By Rhiannon Hoyle
SYDNEY--Rio Tinto PLC's (RIO) head of business development has
left the company at a time when the world's second-largest iron-ore
producer is working to overhaul its business following massive
writedowns last year and its first full-year loss.
Philip Mitchell, who spearheaded mergers and acquisitions talks
for the Anglo-Australian mining titan and was in the role for the
past six years, is no longer with the company, a person familiar
with the situation said. The person didn't give a reason for Mr.
Mitchell's departure.
Rio's director of business development for Australia, Matt
Halliday, will take over the role on an acting basis, according to
Bloomberg News, which cited an internal company memo.
Rio Tinto Chief Executive Sam Walsh last year pledged to pursue
greater value for shareholders and slash costs after the company's
balance sheet was hit by a sharp drop in commodity prices and more
than US$14 billion in impairment charges.

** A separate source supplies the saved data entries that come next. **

# Machine-learning estimates for known or invented materials (not calculations)

| crystal | functional | free energy of segregation to grain boundaries [eV] |
|---|---|---|
| I in Ni at 700 K | ML-r2SCAN meta-GGA | -1.31 |
| Ag with Mg in solid solution (900 K) | ML-r2SCAN meta-GGA | -0.13 |
| Ru with Tl in solid solution (500 K) | ML-r2SCAN meta-GGA | -0.98 |
| O in Au at 500 K | ML-r2SCAN meta-GGA | -0.39 |
| I in Cu at 850 K | ML-r2SCAN meta-GGA | -1.26 |
| Ta with Te in solid solution (800 K) | ML-r2SCAN meta-GGA | -0.93 |
| Cu with S in solid solution (750 K) | ML-r2SCAN meta-GGA | -0.95 |
| Al with Ca in solid solution (400 K) | ML-r2SCAN meta-GGA | -1.14 |
| Mo with Na in solid solution (500 K) | ML-r2SCAN meta-GGA | -1.19 |
| V in Pd at 550 K | ML-r2SCAN meta-GGA | -0.09 |
| Cu with As in solid solution (800 K) | ML-r2SCAN meta-GGA | -0.58 |
| Bi in Mo at 750 K | ML-r2SCAN meta-GGA | -1.61 |
| W with Ba in solid solution (900 K) | ML-r2SCAN meta-GGA | -3.05 |
| Pt with As in solid solution (800 K) | ML-r2SCAN meta-GGA | -0.67 |
| Ni with Mg in solid solution (400 K) | ML-r2SCAN meta-GGA | -0.61 |
| Ru with P in solid solution (800 K) | ML-r2SCAN meta-GGA | -1.39 |
| W with Cl in solid solution (550 K) | ML-r2SCAN meta-GGA | -2.81 |
| Ti dissolved in Co (hcp) at 850 K | ML-r2SCAN meta-GGA | -0.30 |
| Ni with In in solid solution (400 K) | ML-r2SCAN meta-GGA | -0.74 |
| Mo with Br in solid solution (500 K) | ML-r2SCAN meta-GGA | -1.78 |
| Rh with Pt in solid solution (700 K) | ML-r2SCAN meta-GGA | -0.22 |
| Cu with Au in solid solution (550 K) | ML-r2SCAN meta-GGA | -0.33 |
| W with Mn in solid solution (550 K) | ML-r2SCAN meta-GGA | -0.66 |
| Ni with Ta in solid solution (400 K) | ML-r2SCAN meta-GGA | -0.52 |
| Au with Ir in solid solution (750 K) | ML-r2SCAN meta-GGA | -0.06 |
| Bi in Pt at 800 K | ML-r2SCAN meta-GGA | -0.67 |
| In in Cu at 850 K | ML-r2SCAN meta-GGA | -0.54 |
| Bi in Co at 600 K | ML-r2SCAN meta-GGA | -1.06 |
| P in Cu at 750 K | ML-r2SCAN meta-GGA | -0.84 |
| Ti with N in solid solution (500 K) | ML-r2SCAN meta-GGA | -0.08 |
| Ti with B in solid solution (550 K) | ML-r2SCAN meta-GGA | -0.40 |
| Ti in Pd at 600 K | ML-r2SCAN meta-GGA | -0.02 |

That included switching
its focus from mergers and acquisitions to cost cutting and asset
sales.
Rio's asset writedowns stemmed in large part from costly and
poorly timed acquisitions, including the US$38 billion purchase of
Canadian aluminum company Alcan at the height of the market in
2007. The company, which cut costs by around US$2 billion last year
and will look to strip a further US$3 billion out by the end of
this year, will report is full-year 2013 results Thursday.